Study Finds Link Between Frequent Demands for Worker Activity Reports and Lower Productivity
A recent study has found that frequently asking workers to report on their progress can have a demotivational effect that dampens productivity, said CFO.com.
The study, by professors at the University of Illinois at Urbana-Champaign, involved asking 87 university students from undergraduate business courses to take a 30-minute, multiple-choice test of critical reasoning administered via computer. All subjects were able to monitor the passage of time and their total correct answers. Half of the subjects were told to report their scores to an in-person test administrator every 10 minutes, while the other half were asked to report only once, when they were done, by raising their hands for the administrator to check the screen and write down their correct answers without comment. Further, within these groups, half were told that the point of the test was to evaluate the quality of the questions, and half were told that the point was to evaluate their own critical reasoning skills.

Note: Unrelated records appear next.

Relaxed structures: FeNiP

In FeNiP, every Fe atom was replaced by Cr, Co or Pd. Each began in the structure of FeNiP, and the atoms and the lattice relaxed within its symmetry.

FeNiP (P-62m), spin-polarized, relaxed in SCAN+rVV10 (VASP):
{"group": "P-62m", "cell": {"a": 5.723, "c": 3.449}, "sites": [["Fe", "3f", 0, 0.4079, 0], ["Ni", "3g", 0, 0.7463, 0.5], ["P", "1a", 0, 0, 0], ["P", "2d", "1/3", "2/3", 0.5]]}

CrNiP (P-62m), spin-polarized, relaxed in SCAN+rVV10 (VASP):
{"group": "P-62m", "cell": {"a": 5.916, "c": 3.484}, "sites": [["Cr", "3f", 0, 0.4043, 0], ["Ni", "3g", 0, 0.7454, 0.5], ["P", "1a", 0, 0, 0], ["P", "2d", "1/3", "2/3", 0.5]]}

CrNiP (P-62m), spin-polarized, relaxed in HSE06 (our DFT code):
{"group": "P-62m", "cell": {"a": 5.999, "c": 3.506}, "sites": [["Cr", "3f", 0, 0.4041, 0], ["Ni", "3g", 0, 0.7437, 0.5], ["P", "1a", 0, 0, 0], ["P", "2d", "1/3", "2/3", 0.5]]}

CoNiP (P-62m), relaxed in r2SCAN (our DFT code):
{"group": "P-62m", "cell": {"a": 5.768, "c": 3.293}, "sites": [["Co", "3f", 0, 0.3905, 0], ["Ni", "3g", 0, 0.7391, 0.5], ["P", "1a", 0, 0, 0], ["P", "2d", "1/3", "2/3", 0.5]]}

CoNiP (P-62m), relaxed in SCAN+rVV10 (VASP):
{"group": "P-62m", "cell": {"a": 5.754, "c": 3.259}, "sites": [["Co", "3f", 0, 0.3909, 0], ["Ni", "3g", 0, 0.7383, 0.5], ["P", "1a", 0, 0, 0], ["P", "2d", "1/3", "2/3", 0.5]]}

CoNiP (P-62m), relaxed in HSE06 (our DFT code):
{"group": "P-62m", "cell": {"a": 5.763, "c": 3.236}, "sites": [["Co", "3f", 0, 0.3898, 0], ["Ni", "3g", 0, 0.7377, 0.5], ["P", "1a", 0, 0, 0], ["P", "2d", "1/3", "2/3", 0.5]]}

PdNiP (P-62m), relaxed in r2SCAN (our DFT code):
{"group": "P-62m", "cell": {"a": 5.98, "c": 3.625}, "sites": [["Ni", "3g", 0, 0.7459, 0.5], ["P", "1a", 0, 0, 0], ["P", "2d", "1/3", "2/3", 0.5], ["Pd", "3f", 0, 0.4049, 0]]}

PdNiP (P-62m), relaxed in SCAN+rVV10 (VASP):
{"group": "P-62m", "cell": {"a": 5.952, "c": 3.59}, "sites": [["Ni", "3g", 0, 0.7461, 0.5], ["P", "1a", 0, 0, 0], ["P", "2d", "1/3", "2/3", 0.5], ["Pd", "3f", 0, 0.4048, 0]]}

PdNiP (P-62m), relaxed in HSE06 (our DFT code):
{"group": "P-62m", "cell": {"a": 5.937, "c": 3.612}, "sites": [["Ni", "3g", 0, 0.75, 0.5], ["P", "1a", 0, 0, 0], ["P", "2d", "1/3", "2/3", 0.5], ["Pd", "3f", 0, 0.4154, 0]]}

PdNiP (P-62m), held on the lattice of FeNiP, relaxed in r2SCAN (our DFT code):
{"group": "P-62m", "cell": {"a": 5.801, "c": 3.426}, "sites": [["Ni", "3g", 0, 0.7495, 0.5], ["P", "1a", 0, 0, 0], ["P", "2d", "1/3", "2/3", 0.5], ["Pd", "3f", 0, 0.4117, 0]]}

PdNiP (P-62m), held on the lattice of FeNiP, relaxed in PBEsol (our DFT code):
{"group": "P-62m", "cell": {"a": 5.704, "c": 3.367}, "sites": [["Ni", "3g", 0, 0.7496, 0.5], ["P", "1a", 0, 0, 0], ["P", "2d", "1/3", "2/3", 0.5], ["Pd", "3f", 0, 0.412, 0]]}

PdNiP (P-62m), held on the lattice of FeNiP, relaxed in SCAN+rVV10 (VASP):
{"group": "P-62m", "cell": {"a": 5.722, "c": 3.454}, "sites": [["Ni", "3g", 0, 0.7497, 0.5], ["P", "1a", 0, 0, 0], ["P", "2d", "1/3", "2/3", 0.5], ["Pd", "3f", 0, 0.4122, 0]]}

PdNiP (P-62m), held on the lattice of FeNiP, relaxed in HSE06 (our DFT code):
{"group": "P-62m", "cell": {"a": 5.804, "c": 3.656}, "sites": [["Ni", "3g", 0, 0.7506, 0.5], ["P", "1a", 0, 0, 0], ["P", "2d", "1/3", "2/3", 0.5], ["Pd", "3f", 0, 0.4165, 0]]}

Relaxed surfaces of NaBSi3O8 (P-1)

Miller indices refer to the conventional cell with roughly a = 7.4 Å, b = 7.2 Å, c = 6.8 Å, alpha = 106.9°, beta = 100.7°, gamma = 115.3°. A slab's termination, or an adsorbate's site, needn't be the most stable one. Unless it was free, the lattice is the bulk crystal's, which may come from another functional.

A (001) slab (4 B, 4 Na, 32 O and 12 Si atoms), relaxed in r2SCAN+rVV10:
52
Lattice="7.1529 0 0 -3.2142 6.6785 0 0 0 26.99" pbc="T T F"
O 0.805 3.426 7.457
Na 2.86 3.755 7.99
Si -0.218 3.195 8.585
O -1.594 4.165 8.595
O 6.292 1.686 8.7
O 2.047 0.162 8.912
O 3.602 5.765 9.079
O 1.172 6.599 9.1
B 3.265 0.67 9.229
Si -1.967 5.511 9.378
Si 5.905 0.382 9.521
O 3.336 1.965 9.746
O 0.431 3.507 10.075
O -1.801 5.38 10.995
O 6.034 0.506 11.123
Si 3.408 2.104 11.387
Si 0.753 3.428 11.622
O 2.384 3.29 11.832
O 2.908 0.67 11.942
O 4.866 2.478 11.921
B 5.931 1.526 12.188
Si -0.851 5.86 12.229
O 0.428 4.862 12.335
O 0.063 2.198 12.381
Na 3.179 5.364 12.572
O 5.696 0.764 13.444
O -1.757 5.914 13.546
Na 0.759 1.315 14.418
O 3.876 4.48 14.609
O 3.51 1.816 14.655
Si 4.789 0.819 14.761
B -1.993 5.153 14.802
O 1.03 6.008 15.048
O -0.927 4.201 15.069
O 1.554 3.389 15.158
Si 3.185 3.25 15.368
Si 0.531 4.574 15.603
O -2.095 6.172 15.867
O 5.739 1.298 15.995
O 3.508 3.171 16.915
O 0.602 4.713 17.244
Si -1.966 6.296 17.469
Si 5.906 1.168 17.612
B 0.673 6.009 17.761
O 2.766 0.079 17.89
O 0.337 0.913 17.911
O 1.891 6.517 18.078
O -2.353 4.992 18.29
O 5.532 2.514 18.395
Si 4.157 3.484 18.405
Na 1.079 2.923 19
O 3.134 3.253 19.533

A (001) slab (6 B, 6 Na, 48 O and 18 Si atoms), relaxed in r2SCAN+rVV10 with the first 30 atoms held:
78
Lattice="7.1529 0 0 -3.2142 6.6785 0 0 0 33.0562" pbc="T T F"
Na 3.108 5.339 12.699
O 5.736 0.857 13.476
O -1.798 5.821 13.514
Na 0.83 1.339 14.291
O 3.537 1.855 14.712
Si 4.789 0.82 14.765
O 3.874 4.536 14.789
B -1.958 5.178 14.839
O 1.019 5.998 14.917
O -0.92 4.217 15.139
O 1.55 3.404 15.159
Si 3.159 3.263 15.429
Si 0.554 4.624 15.639
O -1.97 6.29 15.817
O 5.725 1.208 16.032
O 3.381 3.132 17.024
O 0.709 4.728 17.239
Si -1.814 6.394 17.417
Si 5.947 1.077 17.627
O 2.873 0.122 17.917
O 0.403 0.935 17.898
O -2.28 5.02 18.139
B 0.697 5.839 18.218
O 5.569 2.484 18.344
Si 4.317 3.52 18.291
O 2.018 6.481 18.268
Na 1.123 3 18.765
O 0.537 5.196 19.542
O 3.37 3.482 19.58
Na 2.784 5.679 20.357
O 0.746 3.365 7.391
Na 2.778 3.757 7.993
Si -0.235 3.176 8.563
O -1.622 4.126 8.586
O 2.043 0.12 8.843
O 6.304 1.671 8.786
O 3.587 5.74 9.081
O 1.165 6.579 9.079
B 3.247 0.634 9.2
Si -1.977 5.487 9.35
Si 5.888 0.344 9.549
O 3.29 1.915 9.75
O 0.487 3.576 10.004
O -1.78 5.39 10.962
O 5.969 0.435 11.159
Si 3.394 2.081 11.383
Si 0.764 3.439 11.559
O 2.388 3.288 11.815
O 4.859 2.469 11.885
O 2.891 0.672 12.008
B 5.924 1.521 12.165
Si -0.857 5.838 12.22
O 0.071 2.18 12.26
O 0.428 4.848 12.308
O -1.689 6.169 20.748
O 1.882 2.159 20.796
Si -0.404 5.18 20.836
B 3.183 2.819 20.891
O -0.937 3.667 21.048
O -0.435 1.052 21.241
O 4.247 1.87 21.171
Si 1.189 0.9 21.498
Si 5.712 2.258 21.673
O 3.137 3.904 21.897
O 0.519 5.628 22.094
O 1.467 0.763 23.052
O 5.816 2.424 23.306
Si 3.218 3.995 23.507
Si 0.716 5.53 23.706
B -1.294 3.705 23.856
O 4.727 4.439 23.977
O 2.305 5.278 23.975
O -0.089 4.219 24.213
O 2.802 2.668 24.27
O 3.575 0.213 24.47
Si 2.188 1.163 24.493
Na 6.328 0.582 25.063
O 1.207 0.974 25.665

What the researchers found was that, among those who were told that the point of the test was to evaluate question quality, there was little performance difference between those who reported their progress every 10 minutes and those who did not. In contrast, within the group told that the point was to evaluate their skills, those who had to report every 10 minutes did far worse than those who did not. Those who were asked to report only once averaged almost one third more correct answers than those asked to report three times.
The researchers believe that these results can be analogized to other research that finds that more frequent financial reporting induces short-term thinking that ultimately leads to lower performance for companies. They came to this conclusion via post-test questions that indicated that those who reported on their progress every 10 minutes had taken on what is called an "avoidance orientation," where the main focus is being done with the exercise rather than doing well on it. It seemed to increase people's anxiety, which led to poorer performance on the cognitive tasks.
Given these results, the study concluded that firms, despite their hunger for performance data on their workers, should refrain from micromanaging their day-to-day work lives.
The study, “The Effect of Performance Reporting Frequency on Employee Performance,” is in the July/August issue of The Accounting Review, a peer-reviewed journal published six times yearly by the American Accounting Association.